If you want to dismiss the Sanders campaign, you can choose between two lines of attack. You can join Paul Krugman at the New York Times, asserting that governing is too hard for an idealistic democratic socialist: Sanders doesn’t seem built for compromise, and his proposals lack detail. And governing, as opposed to campaigning, is all about compromise and detail. Endorsing Hillary Clinton in the Democratic primary, the Times editorial board marveled, “Mrs. Clinton has done her homework on pretty much any issue you care to name.” Homework, you see. That’s the ticket; not staying out after dark working up the ruffians and messing with other people’s property. Grow up! is the bottom line here: as Krugman puts it in High Adult tones, “politics, like life, involves trade-offs.”
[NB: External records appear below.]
O 3.373 -0.488 4.136
O 3.325 -2.89 4.199
O -0.008 -2.886 4.784
O -0.094 -0.517 4.893
Hf -0.026 -4.952 5.228
Si 3.294 -1.654 5.235
O 4.365 -5.193 5.523
O -4.512 -4.879 5.646
O -2.108 -4.933 5.659
O 2.026 -4.943 5.671
O 4.518 1.64 5.683
O 2.114 1.689 5.813
O 2.066 -1.647 6.281
O 4.458 -1.49 6.323
O 5.841 -3.604 6.55
Hf 6.558 -1.704 6.636
Si 3.283 -4.965 6.699
Si -3.317 -4.939 6.738
Hf -0.019 -1.677 6.721
Hf 6.596 5.06 6.707
Si 3.347 1.658 6.798
O 6.616 -6.095 6.98
O -0.021 -6.142 7.128
O -0.019 -3.745 7.141
O 6.549 0.458 7.114
O 6.587 2.877 7.156
O 3.308 -3.728 7.742
O -3.292 -6.171 7.773
O 3.314 -6.135 7.813
O -3.265 -3.759 7.842
O 3.325 0.45 7.863
O 3.368 2.874 7.851
Hf -3.277 -8.225 8.22
Hf 3.321 -8.204 8.211
Si 0.011 -4.95 8.222
Sn 6.859 -4.422 8.176
Hf 3.307 -1.649 8.207
Si 6.563 1.65 8.2
O 1.244 -8.111 8.547
O -1.178 -8.213 8.592
O -1.209 -1.685 8.618
O 1.212 -1.677 8.608
O 5.38 -1.674 8.633
O 7.814 -1.453 8.636
O -1.181 -4.964 9.306
O 1.23 -4.937 9.273
O 5.368 1.635 9.297
O 7.763 1.623 9.29
O 5.364 -4.929 9.457
Si 0.057 -8.171 9.632
Hf 3.372 -4.937 9.729
Si 0.004 -1.682 9.681
Si 6.609 -1.65 9.682
Hf 9.827 1.602 9.702
Hf 3.275 1.652 9.743
O 3.303 -9.417 10.117
O 3.292 -7.02 10.149
O 3.283 -2.85 10.114
O 9.859 -2.88 10.143
O 9.863 -0.49 10.083
O 3.286 -0.443 10.144
O 0.209 -9.408 10.595
O -0.009 -0.462 10.712
O 0.003 -7.013 10.759
O 0.014 -2.866 10.769
O 6.664 -2.849 10.775
O 6.545 -0.454 10.782
Hf -0.099 -11.502 11.135
Si 3.283 -8.234 11.206
Hf 6.609 -5.001 11.223
Hf 0.021 -4.924 11.21
Si 3.291 -1.657 11.2
Si 9.886 -1.659 11.191
O 2.085 -4.934 11.631
O 4.494 -4.93 11.692
O 2.079 -8.251 12.277
O 4.474 -8.262 12.293
O 2.092 -1.657 12.277
O 4.501 -1.682 12.264
O 8.691 -1.629 12.265
O 11.091 -1.647 12.262
Si 3.274 -4.934 12.719
Hf 6.596 -1.649 12.656
O 6.57 -6.163 13.129
O 6.594 -3.717 13.122
O 3.279 -6.151 13.776
O 3.25 -3.729 13.793
Hf 3.266 -8.253 14.186
Si 6.586 -4.933 14.171
O 7.802 -4.962 15.219
O 5.357 -4.92 15.22

A periodic cell (Hf16O64Si15Sn, charge +1, net moment 1 μB), relaxed in DD-RSH-CAM:
96
Lattice="6.5812 -6.5812 5.9708 6.5812 6.5812 5.9708 -6.5812 -6.5812 5.9708" pbc="T T T"
O -1.214 -1.625 2.646
O 1.19 -1.567 2.651
Si -0.016 -1.625 3.722
Hf 3.405 1.645 3.843
O 3.271 -2.843 4.142
O 3.322 -0.434 4.163
O 0.005 -2.827 4.802
O -0.06 -0.398 4.782
Hf 0.007 -4.936 5.221
Si 3.282 -1.644 5.223
O 4.473 -4.937 5.601
O -4.525 -4.936 5.673
O -2.093 -4.936 5.662
O 2.078 -4.936 5.662
O 4.538 1.645 5.692
O 2.12 1.645 5.81
O 2.073 -1.629 6.29
O 4.483 -1.632 6.295
Hf 6.567 -1.591 6.649
Hf 6.567 4.881 6.65
Si -3.299 -4.937 6.727
Si 3.304 -4.936 6.716
Hf -0.01 -1.667 6.712
Si 3.354 1.645 6.803
O 6.516 -6.248 6.881
O 6.515 -3.624 6.881
O -0.005 -6.135 7.114
O -0.005 -3.738 7.114
O 6.588 0.45 7.153
O 6.588 2.84 7.153
O -3.376 -6.131 7.812
O 3.324 -6.131 7.807
O -3.377 -3.743 7.812
O 3.325 -3.742 7.806
O 3.363 0.435 7.856
O 3.363 2.854 7.856
Sn 6.943 -4.936 8.125
Hf -3.303 -8.229 8.21
Hf 3.29 -8.228 8.208
Si -0.001 -4.936 8.186
Hf 3.29 -1.645 8.208
Si 6.582 1.645 8.233
O -1.215 -8.167 8.589
O 1.204 -8.163 8.596
O -1.215 -1.706 8.59
O 1.204 -1.71 8.596
O 5.367 -1.666 8.616
O 7.771 -1.725 8.622
O -1.188 -4.936 9.27
O 1.195 -4.936 9.271
O 5.388 1.645 9.319
O 7.783 1.645 9.307
O 5.371 -4.936 9.398
Si -0.007 -8.184 9.656
Hf 3.181 -4.936 9.737
O 7.949 -4.937 9.659
Si -0.007 -1.689 9.656
Si 6.565 -1.666 9.693
Hf 3.301 1.645 9.735
Hf 9.853 1.645 9.708
O 3.273 -9.421 10.133
O 3.298 -7.004 10.124
O 3.298 -2.868 10.124
O 9.903 -2.858 10.134
O 3.273 -0.452 10.133
O 9.852 -0.449 10.112
O -0.015 -9.409 10.67
O -0.015 -0.464 10.67
O -0.007 -6.99 10.755
O -0.007 -2.883 10.756
O 6.522 -2.894 10.752
O 6.586 -0.465 10.773
Hf -0.04 -11.518 11.073
Si 3.282 -8.214 11.198
Hf 0.014 -4.936 11.217
Si 3.282 -1.658 11.198
Si 9.864 -1.648 11.194
Hf 6.632 -4.937 11.363
O 2.078 -4.936 11.623
O 4.494 -4.937 11.65
O 2.074 -8.191 12.264
O 4.484 -8.233 12.272
O 2.074 -1.681 12.264
O 8.655 -1.663 12.261
O 11.064 -1.659 12.266
O 4.484 -1.64 12.272
Si 3.291 -4.937 12.708
Hf 6.571 -1.624 12.683
O 6.588 -6.156 13.139
O 6.588 -3.716 13.139
O 3.266 -6.143 13.777
O 3.266 -3.73 13.777
Hf 3.278 -8.225 14.18
Si 6.59 -4.936 14.19
O 5.364 -4.936 15.226
O 7.798 -4.936 15.247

If that seems a little dreary, you can take the line Alexandra Schwartz presses at theNew Yorker. Developing themes that have been in the air for months, Schwartz offer a cultural take on Sanders’s appeal to young voters (who are supporting him by margins of seventy points or more in early primaries and polling). It must be his air of “purity” and “nostalgia for an imaginary time of simpler, more straightforward politics.” Looking back on her own Wordsworthian “very heaven” of imagining young Barack Obama “entirely pure,” Schwartz urges Sanders’s enthusiasts to find a “passage into political adulthood,” where we give up our idle fantasies about candidates (and about time, since Bernie reminds her of “the nutty great-uncle at the Seder table,” pungent with “hokiness” and rhetorical “staleness,” and of the “false nostalgia for past purity, in fashion or food, for instance”). Away with this iceberg lettuce salad of a candidacy, this sweaty vintage dress, this itchy, unkempt lumbersexual beard of a Democratic primary hopeful! Let’s grow up, release our grip on childish things, and get back to business, which is to say, compromise.

Despite their very different tones and concerns, the two lines of dismissal come around to the same point: adults learn not to take campaigns, promises, or political hopes too seriously. They learn that the real work is tedious, often invisible to the public, and highly constrained. They do their homework. Whether the dismissal comes in an eye-roll or a Nobel prizewinner’s rank-pulling, the lesson is the same: either political campaigns are festivals of feeling, mosh pits of emotional projection and crude fantasizing—about utopias of free stuff, unblemished leaders, or, more darkly, throwing bankers into jail—or they are a chance to choose responsible elites who will always do their homework.

All of this is one version of the lessons of the Obama era. Obama’s post-partisan but unmistakably “progressive” speeches thrilled young voters and former idealists who thought they would never feel that way again. His campaign upended a Clinton game plan that was supposed to be unstoppable, as he promised ecstatic throngs, “We are the people we have been waiting for.” Upon winning, Obama began displaying enormous deference to the designated adults of the early millennium: economists, bankers, and generals, as well as vicious political professionals like Rahm Emanuel (who was known for his contempt for the idealists who put Obama in office). “Look… I know those guys,” President Obama said of the country’s leading bankers early in his first term. “They’re very savvy businessmen.” Associating himself with grown-up authority, he followed his party’s hawks into a disastrous intervention in Libya and dilatory engagement with the Syrian catastrophe.

Still, within the limits of official adulthood, Obama has been a good president: he has consistently presented a dignified and inclusive face—whether inviting Pete Seeger to his first inauguration or, this week, visiting a mosque—and he appointed many earnest, incorruptible officials who have been pressing forward compromised progress on climate change, criminal justice reform, labor standards, and nearly anything else the government touches. (I know these people; they’re very decent and effective public servants.)